Susan Toy is an author and indie publisher who continues to actively promote the work of her fellow authors long after their publishers have stopped marketing their books. She also promotes the work of self-published authors.
In Canada, the trade publishers who do spend money on promoting their authors generally terminate the publicity campaigns after six months to focus on the next group of authors with new books to promote. That’s the point at which Susan often takes over.
On her blog, Susan gave a welcome boost to my autobiography, Leaving Dublin, after it had been on the market for two years. She came back a year later to plug my newly-released eBook edition of Scoundrels and Scallywags. Then came a plug for the columns I wrote for the now-dormant online journalism magazine, Facts & Opinions, followed by a plug for the book, Brief Encounters, that emerged from those columns. Additionally, she blogged about my book Rogues and Rebels, and invited me to tell her readers about three of my books that were back in print and available for the first time as eBooks.
Most recently, Susan profiled me and promoted my novel, The Love of One’s Country, in a new blog she calls Authors-Readers International.
Susan has done all this out of the goodness of her literary heart. She asks only of her authors that we respond in kind by promoting her and her work.
Many of us have been slow to respond. At one point, she told an interviewer, only about 10 percent of her featured authors had reciprocated. I was one of that delinquent 90 percent. But today, six years after she gave me my first plug, I’m pleased to finally return the favour.

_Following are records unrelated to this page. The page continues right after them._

Calculated properties

compound & symmetry & system & functional & remark & calculated bandgap [eV] \\
\hline
Nb3CN2 & P2_1 & (1 1 0) surface plane, d_slab = 8.8 Å & HSE06 & - & 0.00 \\
BeHg4Te5 & Cm & - & r2SCAN & doubtful: the gap is so narrow that the bands may be crossed or inverted & 0.11 \\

First-principles data

## monoclinic CClLa (C2/m, no. 12), compare: mixture
BEEF-vdW against the same mixture relaxed again results
E(compound) − E(competing-phase mixture) in BEEF-vdW: 3 meV per atom

## monoclinic sodium trititanate (P2₁/m, no. 11), compare: mixture
BEEF-vdW against the same mixture relaxed again results
E(compound) − E(competing-phase mixture) in BEEF-vdW: -6 meV per atom

## tetragonal Ag₂BeS₄Si (I4̄, no. 82), compare: mixture
BEEF-vdW against the same mixture relaxed again results
E(compound) − E(competing-phase mixture) in BEEF-vdW: 14 meV per atom

## triclinic Li₇O₆Ta (P1, no. 1), compare: mixture
BEEF-vdW against the same mixture relaxed again results
E(compound) − E(competing-phase mixture) in BEEF-vdW: 14 meV per atom

## hexagonal N₆Ta₅ (P6₃/mcm, no. 193), compare: mixture
BEEF-vdW against the same mixture relaxed again results
E(compound) − E(competing-phase mixture) in BEEF-vdW: 11 meV per atom

## orthorhombic HgNiPr (Cmcm, no. 63), compare: mixture
BEEF-vdW against the same mixture relaxed again results
E(compound) − E(competing-phase mixture) in BEEF-vdW: -27 meV per atom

First-principles data

Crystal; Symmetry; Case; Theory; Result; experiment
tetragonal TiCaO3 perovskite; -; under uniaxial strain of +1.5% in the [110] direction; MACE-MPA-0 (machine-learned potential); mean atomic volume 11.6 Å³ per atom; unstrained TiCaO3 (I4/mcm): volume = 11.76 Å³/atom (298 K, diffraction)
Ti4Mo3; Cm; +2% biaxial strain in the (010) plane, other dimensions held; PET-MAD-S 1.6 (machine-learned potential); "elastic strain energy 13.36 meV per atom; average in-plane normal stress (+ tensile, − compressive) 6.372 GPa"; -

You can read about Susan’s career, and find links to her own published works, on her main blog called Books: Publishing, Reading, Writing. A second blog, Reading Recommendations, highlights her favourite authors and their books. The third of her four promotional blogs, Reading Recommendations Reviewed, offers third-party reviews of books featured on Reading Recommendations.
All told, this makes Susan the equivalent of a one-woman version of Goodreads. As we say in Ireland, more power to her elbow!